• [WORK TO COMPLETE]
Consult the summary of the access to information decision and respond to each point briefly.
1. In what year was the company incorporated?
2. Who ordered the PGT to provide access to the names of the 38 unlocated shareholders in Order PO-2011?
3. Under which section of the Act did the PGT deny access to the remaining information in the responsive record?

• [EXTRACTED TEXT]
== Segment start ==
Access to Information Orders

Decision Information

Summary:


In 1984, the Public Guardian and Trustee (the PGT) entered into a voluntary trust agreement pursuant to what is now section 238(4) of the Business Corporations Act R.S.O. 1990, C. B-16 with a corporation which was being dissolved. The trust involved the unredeemed shares in the corporation owned by 38 shareholders and claims to the payment of certain interest and dividends on those shares. The company had been incorporated in 1930 and did not carry on business after 1931. In 1962 the company was revitalized when it was discovered that it had substantial assets available for distribution to its shareholders. The liquidator of the company was able to locate some of the original shareholders, but 38 others could not be found. The proceeds of the sale of the assets of the company were distributed by the liquidator to those shareholders who could be located in 1984. The undistributed funds were then deposited with the PGT by the liquidator and remain undisbursed to this date.

The PGT received a request under the Freedom of Information and Protection of Privacy Act (the Act) for access to information relating to those shareholders who had not been located by the liquidator of the company at the time of its dissolution in 1984. The PGT refused to disclose this information and an appeal of that decision was filed with this office. The requester narrowed the scope of that original request to include only the names of the shareholders. In Order PO-2011, dated April 24, 2002, former Adjudicator Dawn Maruno ordered the PGT to provide the requester with access to the names of the 38 unlocated shareholders. The PGT complied with the order and disclosed the names to the requester.

Some months after Order PO-2011 was issued, the requester in the first appeal submitted a further request to the PGT seeking access to:


The names of the missing shareholders of this company and the number of shares that each owned and the value of the same at the time that the company was dissolved and the date of dissolution.


Again, the PGT granted the requester access to the shareholder's names but denied access to the remaining information contained in the responsive record pursuant to the mandatory invasion of privacy exemption in section 21(1) of the Act.
== Segment end ==
• [EXTRACTED ENTRIES]
== Segment start ==
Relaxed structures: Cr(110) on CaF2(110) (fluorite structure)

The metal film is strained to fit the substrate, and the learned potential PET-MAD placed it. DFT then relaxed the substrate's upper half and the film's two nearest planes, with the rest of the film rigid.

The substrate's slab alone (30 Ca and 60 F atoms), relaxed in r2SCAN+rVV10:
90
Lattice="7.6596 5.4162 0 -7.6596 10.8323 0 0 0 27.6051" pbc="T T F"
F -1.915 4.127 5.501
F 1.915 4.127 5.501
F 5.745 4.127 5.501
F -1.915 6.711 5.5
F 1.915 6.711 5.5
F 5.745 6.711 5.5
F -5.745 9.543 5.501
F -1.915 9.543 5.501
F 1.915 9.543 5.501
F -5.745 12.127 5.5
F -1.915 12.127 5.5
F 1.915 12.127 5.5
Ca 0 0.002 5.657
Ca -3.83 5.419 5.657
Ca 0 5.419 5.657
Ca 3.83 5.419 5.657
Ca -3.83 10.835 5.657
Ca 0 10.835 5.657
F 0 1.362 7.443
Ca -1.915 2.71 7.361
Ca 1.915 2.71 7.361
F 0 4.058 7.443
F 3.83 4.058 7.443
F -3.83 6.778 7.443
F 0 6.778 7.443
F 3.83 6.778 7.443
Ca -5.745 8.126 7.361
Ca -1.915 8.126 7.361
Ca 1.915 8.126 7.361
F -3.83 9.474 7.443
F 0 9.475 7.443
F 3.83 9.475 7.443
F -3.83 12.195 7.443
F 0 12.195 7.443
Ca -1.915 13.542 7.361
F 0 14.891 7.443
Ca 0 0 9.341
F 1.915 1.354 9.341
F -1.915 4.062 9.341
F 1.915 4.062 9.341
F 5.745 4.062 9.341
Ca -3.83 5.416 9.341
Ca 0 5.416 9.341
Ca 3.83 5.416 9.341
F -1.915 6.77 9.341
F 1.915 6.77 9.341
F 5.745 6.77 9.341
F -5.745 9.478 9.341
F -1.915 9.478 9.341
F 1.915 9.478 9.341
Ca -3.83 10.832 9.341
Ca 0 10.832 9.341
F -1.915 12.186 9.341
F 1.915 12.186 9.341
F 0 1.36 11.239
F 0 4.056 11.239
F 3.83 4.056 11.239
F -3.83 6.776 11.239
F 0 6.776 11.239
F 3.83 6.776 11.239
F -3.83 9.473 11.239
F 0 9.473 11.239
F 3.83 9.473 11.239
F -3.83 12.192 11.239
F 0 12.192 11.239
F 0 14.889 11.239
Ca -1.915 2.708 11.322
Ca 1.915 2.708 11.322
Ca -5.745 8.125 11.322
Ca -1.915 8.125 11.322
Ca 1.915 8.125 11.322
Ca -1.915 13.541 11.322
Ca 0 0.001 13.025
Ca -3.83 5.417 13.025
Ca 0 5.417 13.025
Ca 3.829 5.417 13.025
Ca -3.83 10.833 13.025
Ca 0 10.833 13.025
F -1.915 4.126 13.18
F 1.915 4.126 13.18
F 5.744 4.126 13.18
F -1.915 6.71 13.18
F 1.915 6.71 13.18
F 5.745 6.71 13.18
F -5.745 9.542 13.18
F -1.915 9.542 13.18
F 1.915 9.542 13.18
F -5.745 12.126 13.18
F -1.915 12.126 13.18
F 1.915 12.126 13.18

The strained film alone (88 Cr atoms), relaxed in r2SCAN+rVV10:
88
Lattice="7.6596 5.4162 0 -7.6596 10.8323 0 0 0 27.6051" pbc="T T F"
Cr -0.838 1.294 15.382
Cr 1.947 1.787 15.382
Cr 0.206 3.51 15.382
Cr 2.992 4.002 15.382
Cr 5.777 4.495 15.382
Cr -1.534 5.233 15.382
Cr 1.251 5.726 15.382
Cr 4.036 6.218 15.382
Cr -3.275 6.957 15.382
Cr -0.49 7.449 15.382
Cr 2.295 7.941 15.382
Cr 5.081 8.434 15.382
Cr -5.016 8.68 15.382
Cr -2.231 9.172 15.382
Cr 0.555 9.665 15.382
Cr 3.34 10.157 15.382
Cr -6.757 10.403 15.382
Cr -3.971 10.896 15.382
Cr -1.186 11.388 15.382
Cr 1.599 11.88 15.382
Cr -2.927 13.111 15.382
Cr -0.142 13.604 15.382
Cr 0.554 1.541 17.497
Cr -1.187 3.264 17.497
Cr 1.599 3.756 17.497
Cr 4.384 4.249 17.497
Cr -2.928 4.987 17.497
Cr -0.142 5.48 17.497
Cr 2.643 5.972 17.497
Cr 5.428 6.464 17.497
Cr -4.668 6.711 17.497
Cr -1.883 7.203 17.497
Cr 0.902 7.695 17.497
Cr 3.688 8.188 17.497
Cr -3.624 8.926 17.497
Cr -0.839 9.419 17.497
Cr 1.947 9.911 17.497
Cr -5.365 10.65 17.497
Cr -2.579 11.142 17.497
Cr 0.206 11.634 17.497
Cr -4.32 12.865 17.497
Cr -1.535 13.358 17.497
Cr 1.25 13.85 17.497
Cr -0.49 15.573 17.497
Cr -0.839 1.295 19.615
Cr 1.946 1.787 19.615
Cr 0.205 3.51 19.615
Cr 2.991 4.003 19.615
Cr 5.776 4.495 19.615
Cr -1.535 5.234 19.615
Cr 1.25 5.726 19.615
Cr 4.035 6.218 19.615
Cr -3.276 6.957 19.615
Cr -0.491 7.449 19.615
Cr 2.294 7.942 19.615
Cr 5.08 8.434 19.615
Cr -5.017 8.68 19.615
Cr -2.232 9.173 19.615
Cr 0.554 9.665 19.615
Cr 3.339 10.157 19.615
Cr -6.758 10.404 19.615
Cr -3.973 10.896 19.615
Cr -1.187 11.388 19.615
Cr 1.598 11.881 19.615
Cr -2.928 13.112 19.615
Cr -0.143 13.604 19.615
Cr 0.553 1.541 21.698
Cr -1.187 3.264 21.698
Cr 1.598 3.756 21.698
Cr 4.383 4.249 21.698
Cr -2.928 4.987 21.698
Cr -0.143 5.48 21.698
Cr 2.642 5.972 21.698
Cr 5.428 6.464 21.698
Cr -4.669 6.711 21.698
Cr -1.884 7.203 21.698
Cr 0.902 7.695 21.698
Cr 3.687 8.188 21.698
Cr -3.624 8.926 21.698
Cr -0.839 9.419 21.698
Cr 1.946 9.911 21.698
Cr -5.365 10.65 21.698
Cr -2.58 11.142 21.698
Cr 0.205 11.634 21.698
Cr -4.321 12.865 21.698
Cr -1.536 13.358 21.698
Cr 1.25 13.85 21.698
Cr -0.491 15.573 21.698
== Segment end ==
• [RESULT BELOW]
1. 1930
2. Former Adjudicator Dawn Maruno
3. Section 21(1)